Relying on Sanders, decided June 28, the court concludes that a drug dealer’s home along with the slightest facts provides a good faith basis for searching with a warrant. United States v. Neal, 2024 U.S. App. LEXIS 15997 (6th Cir. July 1, 2024) (per curiam):
Did the affidavit here establish a “minimally sufficient nexus” between the items sought (marijuana, drug paraphernalia, drug ledgers, drug proceeds, and electronic storage devices) and the place to searched (873 Paradise Drive)? The district court believed it did, a conclusion we review de novo. See United States v. Frazier, 423 F.3d 526, 533 (6th Cir. 2005). And, on balance, we agree with the district court. The affidavit does more [*8] than make a naked guess that contraband might be found at the Paradise Drive residence. In particular, it fairly establishes two facts. First, that Neal was recently dealing large amounts of drugs—as evidenced by a tip from a trustworthy confidential informant and buttressed by a recent controlled buy from Neal. Second, that Neal resided at 873 Paradise Drive—based on police database searches, the fact that Neal’s Mercedes was registered to that address, and surveillance showing Neal using a key to enter and exit the residence day and night.
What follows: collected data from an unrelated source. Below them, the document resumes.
Calculated properties

SnLa4Si3 (space group #8)
functional: r²SCAN
G-modulus: 41.9 GPa
modulus of elasticity: 103 GPa
ν: 0.23
volumetric mass density: 5.74 g/cm^3
bulk modulus −V(∂P/∂V): 63.5 GPa
universal anisotropy index A^U: 0.37

TaVW4Mo2 (space group P-4m2)
functional: r²SCAN
G-modulus: 123 GPa
modulus of elasticity: 321 GPa
ν: 0.31
volumetric mass density: 15.3 g/cm^3
bulk modulus −V(∂P/∂V): 279 GPa
universal anisotropy index A^U: 0.17

VTi4B6 (space group #65)
functional: r²SCAN
G-modulus: 210 GPa
modulus of elasticity: 484 GPa
ν: 0.15
volumetric mass density: 4.75 g/cm^3
bulk modulus −V(∂P/∂V): 231 GPa
universal anisotropy index A^U: 0.14

MnHfGe (space group #189)
functional: r²SCAN
G-modulus: 82.0 GPa
modulus of elasticity: 202 GPa
ν: 0.23
volumetric mass density: 10.2 g/cm^3
bulk modulus −V(∂P/∂V): 124 GPa
universal anisotropy index A^U: 0.34

Ga2Ba3O6 (space group #139)
functional: r²SCAN
G-modulus: 49.1 GPa
modulus of elasticity: 128 GPa
ν: 0.30
volumetric mass density: 6.33 g/cm^3
bulk modulus −V(∂P/∂V): 107 GPa
universal anisotropy index A^U: 1.8

SrBiO3 (space group R-3)
functional: r²SCAN
G-modulus: 36.7 GPa
modulus of elasticity: 97.3 GPa
ν: 0.33
volumetric mass density: 6.88 g/cm^3
bulk modulus −V(∂P/∂V): 87.4 GPa
universal anisotropy index A^U: 0.41

C16H11AgF2N3O2P (space group #2)
functional: r²SCAN+rVV10
G-modulus: 9.2 GPa
modulus of elasticity: 24.2 GPa
ν: 0.31
volumetric mass density: 1.90 g/cm^3
bulk modulus −V(∂P/∂V): 11.3 GPa
universal anisotropy index A^U: 25

AgTi2HfN (space group #123)
functional: r²SCAN
G-modulus: 80.5 GPa
modulus of elasticity: 209 GPa
ν: 0.30
volumetric mass density: 8.69 g/cm^3
bulk modulus −V(∂P/∂V): 171 GPa
universal anisotropy index A^U: 0.40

We ran r²SCAN on tetragonal Ta₃W₂C₅ in No. 139 and found that its mean atomic volume is 10.9 A^3/atom.
When trigonal NiCo₅Pd₂ in No. 156 (-1.5% (0001) biaxial strain) is calculated with EAM (force field), the E_strained − E_unstrained is 5.592 meV atom⁻¹ and the mean in-plane stress (negative in compression) is -5.075 GPa.
We ran revTPSS on rhombohedral Li₃Fe₃PdO₈ in No. 166 (-1.6% (0001) biaxial strain) and found that its density of states N(E) averaged over approximately EF ± 0.4 eV is 0.256 states/eV per atom, its DOS spin polarization near EF is -1.67 % and its largest atomic spin magnetic moment is 4.012 μ_B.
When tetragonal Mn₂Fe₂PtNi₅ in No. 99 (uniaxial [001] strain of +1%) is calculated with GGA-PBE, the magnetization M is 1.58 Bohr magnetons per atom.
We ran GGA-PBE on trigonal YAlP₂ in No. 156 (remark: doubtful) and found that its effective mass of electrons is 0.18 mₑ.
When Pr3FeNi7Al in P63/mmc is calculated with GGA-PBE, the unit-cell parameter a is 5.192 Å and the unit cell dimension c is 16.34 Å.
We ran r²SCAN on monoclinic Al₃B₅As₈ in No. 6 (pressure: 6 GPa) and found that its theoretical band gap Eg is 0.00 eV.
We ran SevenNet-0 (machine-learned potential) on monoclinic Sc₄N₃F₃ in No. 5 and found that its ΔEf is -2.53 eV per atom.
When rhombohedral Ga₃Al₂N₃As₂ in No. 160 is calculated with MACE-MPA-0 (machine-learned potential) (remark: without LO-TO splitting), the highest optical phonon frequency at Γ is 627 1/cm.
When trigonal ordered In₀.₇₅Al₀.₂₅As in No. 156 is calculated with HSEsol, the theoretical band gap Eg is 0.81 eV.
When rhombohedral MoSi₇C₈ in No. 160 (uniaxial [0001] strain of -0.5%) is calculated with MACE-MPA-0 (machine-learned potential), the mean atomic volume is 10.8 A^3/atom.
When NaCl-type caesium iodide (-3% (001) biaxial strain) is calculated with GGA-PBE, the mean atomic volume is 57.6 A^3/atom. In experiments on unstrained CsI (Pm-3m), the volume is 47.62 Å³/atom (diffraction).
We ran PET-MAD-S 1.6 (machine-learned potential) on SnC in R3m and found that its ΔEf is 0.73 eV per atom.
When trigonal Mg₂ZnO₃ in No. 164 (-0.5% (112̄0) biaxial strain) is calculated with rigid-ion Morse (force field), the E_strained − E_unstrained is 0.522 meV atom⁻¹ and the mean in-plane stress (negative in compression) is -1.802 GPa.
When B1 aluminium phosphide is calculated with SevenNet-l3i5 (machine-learned potential), the mean atomic volume is 15.9 A^3/atom.
We ran GGA-PBE on cubic indium monoiodide in No. 216 and found that its theoretical band gap Eg is 2.08 eV.
We ran PBE+D3(BJ) on trigonal MoReS₄ in No. 164 and found that its mean atomic volume is 17.0 A^3/atom.
When orthorhombic CaPbZr₂O₆ in No. 25 is calculated with r²SCAN (remark: doubtful: it includes the strain energy of another functional's geometry), the ΔEf is -3.13 eV per atom.
We ran GGA-PBE on antiperovskite Na₃OI (+2.4% (001) biaxial strain) and found that its E_strained − E_unstrained is 4.016 meV atom⁻¹ and its mean in-plane stress (negative in compression) is 1.262 GPa.
When Fe2Co2PdNi3 in Pmm2 is calculated with MACE-MPA-0 (machine-learned potential), the incompressibility is 185 GPa.
We ran Tersoff (force field) on 4H-SiC in P63mc (started as P63mc (form 1)) and found that its mean atomic volume is 10.4 A^3/atom. As measured, SiC (27-layer polytype, R3m) has a volume of 10.34 Å³/atom (diffraction).
When zinc-blende ZnS in F-43m (+0.5% biaxial strain in the (111) plane) is calculated with r²SCAN, the mean atomic volume is 19.7 A^3/atom. When unstrained ZnS (F-43m) is measured, the volume is 20.51 Å³/atom (diffraction).
When rhombohedral ordered Hf₀.₅Zr₀.₅C in No. 166 (-2% (0001) biaxial strain) is calculated with GGA-PBEsol, the mean atomic volume is 12.1 A^3/atom.
When HgGa2S4 in I-4 (on the lattice of HgGa2Se4) is calculated with HSE06@PBE, the theoretical Eg^dir is 2.148 eV. Measurements on unstrained HgGa2S4 (thiogallate, I-4) find a smallest direct gap of 2.84 eV (300 K, optical).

Computed values

## tetragonal ytterbium nickel arsenide (YbNi2As2) (P4/nmm), (201) facet, nonmagnetic calculation
DFT (r2SCAN) results
workfunction: 3.99 eV

## tetragonal intermetallic TaZn2Ga (P4/mmm), (221) facet
DFT (r2SCAN) results
surface energy γ: 1.82 J m⁻²

## monoclinic ZnGaGeN3 (Cc)
derived from HSE06, and from the study of doping limits (r2SCAN, against HSE06's band edges) results
energy span from the hole-doping limit to the electron-doping limit: 0.86 eV

## orthorhombic scandium hafnium oxide (Sc2HfO5) (Cmcm)
DFT (r2SCAN) results
volume: 13.4 Å3/atom

## Co3Ir (P2/c)
DFT (r2SCAN) results
shear modulus μ: 98 GPa
Young modulus: 259 GPa

## hexagonal magnesium scandium nitride (Mg3ScN3) (P6_3/mmc)
DFT (r2SCAN) results
density: 3.14 g/cm3
energy relative to competing phases: 95 meV/atom
E_coh per atom: 4.55 eV/atom

## rhombohedral intermetallic W7Mo (R-3m), (01-12) facet
DFT (r2SCAN) results
workfunction: 4.84 eV

## tetragonal Mo5SiAs2 (I4/mcm), (321) facet
DFT (r2SCAN) results
workfunction: 4.56 eV

## orthorhombic lithium calcium titanium oxide (Li2CaTiO4) (Pnma)
DFT (r2SCAN) results
computed VBM–CBM gap: 5.22 eV

## monoclinic Al2Si2O7 (P2_1/c)
DFT (r2SCAN) results
density: 3.58 g/cm3
energy relative to competing phases: 53 meV/atom
E_coh per atom: 6.41 eV/atom
experimental value: Al2Si2O7 (metakaolinite): density = 2.6 g/cm³ (298 K)

## chalcopyrite InGaAs2, (110) facet
r2SCAN+rVV10 results
surface energy γ: 0.76 J m⁻²

## tetragonal Zn15PbSn8Si8P32 (P-4)
r2SCANh results
density: 4.14 g/cm3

Calculated properties

crystal, space group, case, theory, remark, orientationally averaged effective hole mass (harmonic average) [m₀]
Ge₂SSe, -, sheet, DFT (PBE), -, 0.124
BaPbHfZrO6, Pmmm, -2% uniaxial strain along [010], rSCAN, doubtful, 1.528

Task: estimate the r2SCAN+rVV10 result for CsAgPaSe4 in #11.
Answer: N(EF) 0.12 per eV per atom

crystal  space group  system  theory  density of states N(E) averaged over approximately EF ± 0.4 eV [states/eV per atom]
monoclinic VW3Cr2B4  C2  neutral vacancy on the W sublattice (site 1 of 2), calculated in a cell of 30 atoms  v2-sregTM  0.453
tetragonal CaRhNiSi2  I-4m2  -  DFT-HSE06  0.406
cubic MgHfNiZn  F-43m  In replacing Mg, 1 out of 8  DFT-PBEsol  0.481
monoclinic ordered MgHf0.5Zr1.5N3  C2/m  -  DFT-PBEsol  0.214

As our en banc Court recently recognized, confirmation of those two facts, known drug dealer status and the dealer’s residence, in some instances, can provide circumstantial evidence establishing probable cause to search the residence for drug trafficking evidence. See Sanders, 2024 WL 3218723, at 6 (surveying the holdings of every sister circuit to consider the issue). After all, decades of police work, not to mention common sense, has shown that drug dealers, by the nature of their work, often secure evidence of their crimes in their homes, creating a fair probability that evidence will be found there. Id. Yet this inference does not always carry the day. We have instead cabined cases in which the so-called known drug dealer inference can establish probable cause to those in which the dealer is engaged in ‘”continual and ongoing operations’ typically involving large amounts of drugs.” See United States v. Sheckles, 996 F.3d 330, 342 (6th Cir. 2021) (quoting United States v. McCoy, 905 F.3d 409, 418 (6th Cir. 2018)). Conversely, isolated drug dealing or stale evidence of drug dealing does not suffice to establish a fair probability that drug trafficking evidence will be found in the home of the suspect. See Sanders, 2024 WL 3218723, at *7. The resolution of who is a “known drug dealer” engaged in “continual and ongoing operations” or what sufficient evidence of residency is, therefore, necessarily a “fact-specific” inquiry. Sheckles, 996 F.3d at 342.